═════ PAGE EXCERPT ═════

Clarify hashing algorithm used for relatedResource examples

lemoustachiste commented 1 month ago

In this section: https://www.w3.org/TR/vc-data-model-2.0/#integrity-of-related-resources, the vc v2 context https://www.w3.org/ns/credentials/v2 has this corresponding digestMultibase value: uEres1usWcWCmW7uolIW2uA0CjQ8iRV14eGaZStJL73Vz

I am trying to implement logic in my verifier to check the assertion, however using js-multiformat (https://www.npmjs.com/package/multiformats) I cannot find the correct steps to manage the same result.

Is the hashing algorithm for contexts and other resources detailed somewhere (https://www.w3.org/TR/controller-document/#algorithms maybe)? Or better yet, is there an available library to do this conversions?

All in all I think adding a link to the expected algorithm in the vc-model spec would greatly help implementers konw how to get back to expected values.

═════

● **WHAT IS REQUIRED**
According to the forum thread about the hashing algorithm for relatedResource examples, what digestMultibase value corresponds to the vc v2 context?

═════ THE DATA ═════

With PBE0-D3(BJ) on r²SCAN+rVV10 geometries, we obtain for the reaction Hf-O + CH3OH → Hf-OCH3 + H-O of one molecule with one Hf-O bond in HfO₂ glass (attack at the Hf of one HfO7 unit, on a typical 2.17 Å bond whose leaving O is shared by 4 Hf at 101°, 106° and 130° to it) (remark: a learned potential made the glass) a calculated electronic gap of the cell at k = 0 before the gas molecule enters of 6.33 eV and a calculated Γ–Γ gap of the periodic cell at the reactant-complex geometry of 6.25 eV.
Calculations on the reaction Si-O + H2O → Si-OH + H-O of one molecule with one Si-O bond in HfSiO₄ glass (a single typical 1.62 Å bond between the attacked Si (bound to 4 O) and the leaving O (bound to 2 Si, bond angle 133°)) with PBE0-D3(BJ) on r²SCAN+rVV10 geometries (remark: a learned potential made the glass) yield a calculated electronic gap of the cell at k = 0 before the gas molecule enters of 6.57 eV, a calculated Γ–Γ gap of the periodic cell at the reactant-complex geometry of 6.04 eV, a calculated E_LUMO − E_HOMO at Γ for the TS cell of 6.41 eV and a calculated Eg(Γ) of the product cell of 6.55 eV.
With PBE0-D3(BJ) on r²SCAN+rVV10 geometries, we obtain for the reaction Si-N + H2S → Si-SH + H-N of one molecule with one Si-N bond in Si₃N₄ glass (a single typical 1.65 Å bond between the attacked Si (bound to 4 N) and the leaving N (bound to 2 Si, bond angle 129°)) (remark: a learned potential made the glass; the highest of 2 saddles; the attacked bond doesn't fully break; the search may have missed a lower form) a calculated E_LUMO − E_HOMO at Γ for the TS cell of 4.66 eV.
With PBE0-D3(BJ) on r²SCAN+rVV10 geometries, we obtain for the reaction Si-O + HCl → Si-Cl + H-O of one molecule with one Si-O bond in amorphous SiO₂ with one OH group per six Si atoms (Si₃₆O₇₅H₆ model) (a single typical 1.64 Å bond between the attacked Si (bound to 4 O) and the leaving O (bound to 2 Si, bond angle 132°)) (remark: the glass is a bond-switching model; the highest of 2 saddles) a calculated E_LUMO − E_HOMO at Γ for the TS cell of 6.96 eV.

Computed values

Calculations on Ga2In2P2SbAs [#8] with WC yield a ΔE_mix vs. Cm InGaPSb and Cm InGaPAs of 32.00 meV atom⁻¹.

═════

● **ANSWER**
uEres1usWcWCmW7uolIW2uA0CjQ8iRV14eGaZStJL73Vz